◆ ABOUT THIS TASK
Could you write out the whole listing exactly as it appears?

◆ COLLECTED DATA
┌──
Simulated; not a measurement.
{"formula": "HfZr2Pd4Sb4", "space_group": "I-42m", "property": "orbital make-up of the electronic states", "method": {"name": "r²SCAN, with Löwdin's projections of the states", "program": "our DFT code", "known_error": "In our tests on 61 crystals, our DFT code and VASP agreed within 0.05 eV on a centre and 1 point on a share nine times in ten, but another choice of orbitals often changes a share by 10 to 60% of itself, and typically moves a centre by 0.1 eV, or by 0.3 for an early metal's d and 0.7 for a metal's p."}, "notes": ["Our DFT code projects the states on free atoms' orbitals, made orthogonal by Löwdin's method, and our own script averages over energy, so counts and shares are approximate.", "A shell's centre is the mean energy of the middle 80% of its filled states, over all its element's atoms, and its marks are the means around their 10% and 90% points. Its count includes its share of the bonds, so a formally empty shell has one too.", "Energies are from the valence-band top, and states are counted down to −12 eV, or −17 for Hf 5d, Zr 4d, Sb 5s and Sb 5p. A shell may have gaps between its marks, so its centre is a mean and needn't be a level. Weight in a distant band can pull a mark far out, and the centre too.", "The shares of the highest filled and the lowest empty state are means over any states that are degenerate with them. Those within 0.3 eV can differ, since a flatter band nearby can outweigh that state.", "The rest of the states lies in shells that aren't named, such as most elements' outer s, or in no orbital, as between the atoms. Most metals' empty p shells aren't projected on, so their neighbours' counts and shares take in part of that weight.", "These states are calculated without spin–orbit coupling, which would split Hf 5d and Sb 5p."], "caution": "The crystal's structure or ground state is in some doubt; see the notes after the results.", "structure": {"cell": {"a": 6.337, "c": 12.507}, "sites": [["Hf", "2a", 0, 0, 0], ["Zr", "4d", 0, 0.5, 0.25], ["Pd", "8i", 0.2389, 0.2389, 0.128], ["Sb", "4c", 0, 0.5, 0], ["Sb", "4e", 0, 0, 0.2605]], "relaxed_in": "r²SCAN", "starting_structure": "a calculated one from the Open Quantum Materials Database"}, "values": {"filled_shells": {"Hf 5d": {"electrons_per_atom": 2.9, "centre_eV": -2.52, "lower_mark_eV": -6.4, "upper_mark_eV": -0.4}, "Zr 4d": {"electrons_per_atom": 3.0, "centre_eV": -2.44, "lower_mark_eV": -6.0, "upper_mark_eV": -0.4}, "Pd 4d": {"electrons_per_atom": 9.2, "centre_eV": -3.83, "lower_mark_eV": -5.0, "upper_mark_eV": -2.2}, "Sb 5s": {"electrons_per_atom": 1.6, "centre_eV": -9.65, "lower_mark_eV": -10.4, "upper_mark_eV": -5.1}, "Sb 5p": {"electrons_per_atom": 3.7, "centre_eV": -2.92, "lower_mark_eV": -5.2, "upper_mark_eV": -0.7}}, "shares_within_0.3_eV_of_the_valence_band_top_percent": {"Zr 4d": 42, "Sb 5p": 30, "Hf 5d": 14, "Pd 4d": 7, "Sb 5s": 1, "the rest": 6}, "shares_within_0.3_eV_of_the_conduction_band_bottom_percent": {"Zr 4d": 43, "Pd 4d": 21, "Sb 5p": 19, "Hf 5d": 8, "Sb 5s": 2, "the rest": 6}, "shares_of_the_highest_filled_state_percent": {"Zr 4d": 52, "Hf 5d": 28, "Sb 5p": 11, "Pd 4d": 3, "the rest": 6}, "shares_of_the_lowest_empty_state_percent": {"Zr 4d": 34, "Pd 4d": 27, "Sb 5p": 19, "Sb 5s": 10, "the rest": 11}}, "ground_state": {"method": "r²SCAN", "program": "our DFT code", "energy_above_hull_meV_per_atom": 0, "magnetic_order": "none"}, "notes_on_the_results": {"notes": ["The remaining notes are on the crystal's structure and ground state.", "Without spin–orbit coupling, a narrow gap in r²SCAN of a compound of Sb, Te, Hg or Tl can be too wide as well as too narrow."]}, "run_times": {"this_property": ["Our DFT code, r²SCAN single point with density of states (11 atoms, 5×5×5 k-mesh, 10×10×10 k-mesh for the density of states): 33 s on 16 vCPUs (AMD EPYC)."]}}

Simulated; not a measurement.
{"formula": "LaHfB4", "space_group": "P6/mmm", "property": "plasma frequency and Fermi velocity", "method": {"name": "r²SCAN", "program": "The DFT code and BoltzTraP2 26.3.1", "known_error": "In our tests on 28 metals, its plasma frequencies missed the measured ones by 13% in the median and were mostly too high, most of all in the magnets Fe and FeSn, at 1.7 and 2.6 times the measured."}, "notes": ["BoltzTraP2 interpolated the bands from 595 irreducible k-points. The sums over the Fermi surface are at 300 K, without spin–orbit coupling. The plasma frequency is Drude's, unscreened. All electrons are taken to have one mean free path λ, which isn't calculated. Correlations that make electrons heavier are left out."], "structure": {"cell": {"a": 3.2, "c": 7.937}, "sites": [["La", "1a", 0, 0, 0], ["Hf", "1b", 0, 0, 0.5], ["B", "4h", "1/3", "2/3", 0.2867]], "relaxed_in": "r²SCAN", "starting_structure": "a calculated one from the Open Quantum Materials Database"}, "values": {"plasma_frequency_eV": 5.0, "rms_fermi_velocity_1e5_m_per_s": 6.07, "resistivity_times_mean_free_path_1e-16_ohm_m2": 13.0, "lowest_plasma_frequency_eV": 3.53, "highest_plasma_frequency_eV": 5.6, "resistivity_times_mean_free_path_along_best_axis_1e-16_ohm_m2": 10.5, "resistivity_times_mean_free_path_along_worst_axis_1e-16_ohm_m2": 24.0}, "ground_state": {"method": "r²SCAN", "program": "dft", "energy_above_hull_meV_per_atom": 91, "magnetic_order": "none"}, "notes_on_the_results": {"notes": ["The plasma frequency is 5.60 eV in the ab plane and 3.53 along c, with a root mean square of 5.00. On their own k-mesh, these sums have 0.30 states per eV and atom at the Fermi level.", "The resistivity times λ is 10.5 × 10⁻¹⁶ Ω m² in the ab plane and 24.0 along c, with a harmonic mean of 13.0."]}, "run_times": {"this_property": ["r²SCAN single point with band energies, 4 runs (6 atoms, 720 k-points): from 13 s (bands at 108 k-points) to 17 s (bands at 320 k-points) on 4 vCPUs (Intel Xeon), summing to 61 s.", "r²SCAN single point with band energies (6 atoms, 720 k-points, bands at 595 k-points): 4 s on 16 vCPUs (AMD EPYC).", "BoltzTraP2, band interpolation and Boltzmann transport, 3 runs (6 atoms): from 10 s (4 bands, 108 irreducible k-points) to 12 s (5 bands, 595 irreducible k-points) on 4 vCPUs (AMD EPYC), summing to 33 s.", "Together these used 7.3 vCPU-minutes."]}}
└──
◆ TASK RESPONSE
Simulated; not a measurement.
{"formula": "HfZr2Pd4Sb4", "space_group": "I-42m", "property": "orbital make-up of the electronic states", "method": {"name": "r²SCAN, with Löwdin's projections of the states", "program": "our DFT code", "known_error": "In our tests on 61 crystals, our DFT code and VASP agreed within 0.05 eV on a centre and 1 point on a share nine times in ten, but another choice of orbitals often changes a share by 10 to 60% of itself, and typically moves a centre by 0.1 eV, or by 0.3 for an early metal's d and 0.7 for a metal's p."}, "notes": ["Our DFT code projects the states on free atoms' orbitals, made orthogonal by Löwdin's method, and our own script averages over energy, so counts and shares are approximate.", "A shell's centre is the mean energy of the middle 80% of its filled states, over all its element's atoms, and its marks are the means around their 10% and 90% points. Its count includes its share of the bonds, so a formally empty shell has one too.", "Energies are from the valence-band top, and states are counted down to −12 eV, or −17 for Hf 5d, Zr 4d, Sb 5s and Sb 5p. A shell may have gaps between its marks, so its centre is a mean and needn't be a level. Weight in a distant band can pull a mark far out, and the centre too.", "The shares of the highest filled and the lowest empty state are means over any states that are degenerate with them. Those within 0.3 eV can differ, since a flatter band nearby can outweigh that state.", "The rest of the states lies in shells that aren't named, such as most elements' outer s, or in no orbital, as between the atoms. Most metals' empty p shells aren't projected on, so their neighbours' counts and shares take in part of that weight.", "These states are calculated without spin–orbit coupling, which would split Hf 5d and Sb 5p."], "caution": "The crystal's structure or ground state is in some doubt; see the notes after the results.", "structure": {"cell": {"a": 6.337, "c": 12.507}, "sites": [["Hf", "2a", 0, 0, 0], ["Zr", "4d", 0, 0.5, 0.25], ["Pd", "8i", 0.2389, 0.2389, 0.128], ["Sb", "4c", 0, 0.5, 0], ["Sb", "4e", 0, 0, 0.2605]], "relaxed_in": "r²SCAN", "starting_structure": "a calculated one from the Open Quantum Materials Database"}, "values": {"filled_shells": {"Hf 5d": {"electrons_per_atom": 2.9, "centre_eV": -2.52, "lower_mark_eV": -6.4, "upper_mark_eV": -0.4}, "Zr 4d": {"electrons_per_atom": 3.0, "centre_eV": -2.44, "lower_mark_eV": -6.0, "upper_mark_eV": -0.4}, "Pd 4d": {"electrons_per_atom": 9.2, "centre_eV": -3.83, "lower_mark_eV": -5.0, "upper_mark_eV": -2.2}, "Sb 5s": {"electrons_per_atom": 1.6, "centre_eV": -9.65, "lower_mark_eV": -10.4, "upper_mark_eV": -5.1}, "Sb 5p": {"electrons_per_atom": 3.7, "centre_eV": -2.92, "lower_mark_eV": -5.2, "upper_mark_eV": -0.7}}, "shares_within_0.3_eV_of_the_valence_band_top_percent": {"Zr 4d": 42, "Sb 5p": 30, "Hf 5d": 14, "Pd 4d": 7, "Sb 5s": 1, "the rest": 6}, "shares_within_0.3_eV_of_the_conduction_band_bottom_percent": {"Zr 4d": 43, "Pd 4d": 21, "Sb 5p": 19, "Hf 5d": 8, "Sb 5s": 2, "the rest": 6}, "shares_of_the_highest_filled_state_percent": {"Zr 4d": 52, "Hf 5d": 28, "Sb 5p": 11, "Pd 4d": 3, "the rest": 6}, "shares_of_the_lowest_empty_state_percent": {"Zr 4d": 34, "Pd 4d": 27, "Sb 5p": 19, "Sb 5s": 10, "the rest": 11}}, "ground_state": {"method": "r²SCAN", "program": "our DFT code", "energy_above_hull_meV_per_atom": 0, "magnetic_order": "none"}, "notes_on_the_results": {"notes": ["The remaining notes are on the crystal's structure and ground state.", "Without spin–orbit coupling, a narrow gap in r²SCAN of a compound of Sb, Te, Hg or Tl can be too wide as well as too narrow."]}, "run_times": {"this_property": ["Our DFT code, r²SCAN single point with density of states (11 atoms, 5×5×5 k-mesh, 10×10×10 k-mesh for the density of states): 33 s on 16 vCPUs (AMD EPYC)."]}}

Simulated; not a measurement.
{"formula": "LaHfB4", "space_group": "P6/mmm", "property": "plasma frequency and Fermi velocity", "method": {"name": "r²SCAN", "program": "The DFT code and BoltzTraP2 26.3.1", "known_error": "In our tests on 28 metals, its plasma frequencies missed the measured ones by 13% in the median and were mostly too high, most of all in the magnets Fe and FeSn, at 1.7 and 2.6 times the measured."}, "notes": ["BoltzTraP2 interpolated the bands from 595 irreducible k-points. The sums over the Fermi surface are at 300 K, without spin–orbit coupling. The plasma frequency is Drude's, unscreened. All electrons are taken to have one mean free path λ, which isn't calculated. Correlations that make electrons heavier are left out."], "structure": {"cell": {"a": 3.2, "c": 7.937}, "sites": [["La", "1a", 0, 0, 0], ["Hf", "1b", 0, 0, 0.5], ["B", "4h", "1/3", "2/3", 0.2867]], "relaxed_in": "r²SCAN", "starting_structure": "a calculated one from the Open Quantum Materials Database"}, "values": {"plasma_frequency_eV": 5.0, "rms_fermi_velocity_1e5_m_per_s": 6.07, "resistivity_times_mean_free_path_1e-16_ohm_m2": 13.0, "lowest_plasma_frequency_eV": 3.53, "highest_plasma_frequency_eV": 5.6, "resistivity_times_mean_free_path_along_best_axis_1e-16_ohm_m2": 10.5, "resistivity_times_mean_free_path_along_worst_axis_1e-16_ohm_m2": 24.0}, "ground_state": {"method": "r²SCAN", "program": "dft", "energy_above_hull_meV_per_atom": 91, "magnetic_order": "none"}, "notes_on_the_results": {"notes": ["The plasma frequency is 5.60 eV in the ab plane and 3.53 along c, with a root mean square of 5.00. On their own k-mesh, these sums have 0.30 states per eV and atom at the Fermi level.", "The resistivity times λ is 10.5 × 10⁻¹⁶ Ω m² in the ab plane and 24.0 along c, with a harmonic mean of 13.0."]}, "run_times": {"this_property": ["r²SCAN single point with band energies, 4 runs (6 atoms, 720 k-points): from 13 s (bands at 108 k-points) to 17 s (bands at 320 k-points) on 4 vCPUs (Intel Xeon), summing to 61 s.", "r²SCAN single point with band energies (6 atoms, 720 k-points, bands at 595 k-points): 4 s on 16 vCPUs (AMD EPYC).", "BoltzTraP2, band interpolation and Boltzmann transport, 3 runs (6 atoms): from 10 s (4 bands, 108 irreducible k-points) to 12 s (5 bands, 595 irreducible k-points) on 4 vCPUs (AMD EPYC), summing to 33 s.", "Together these used 7.3 vCPU-minutes."]}}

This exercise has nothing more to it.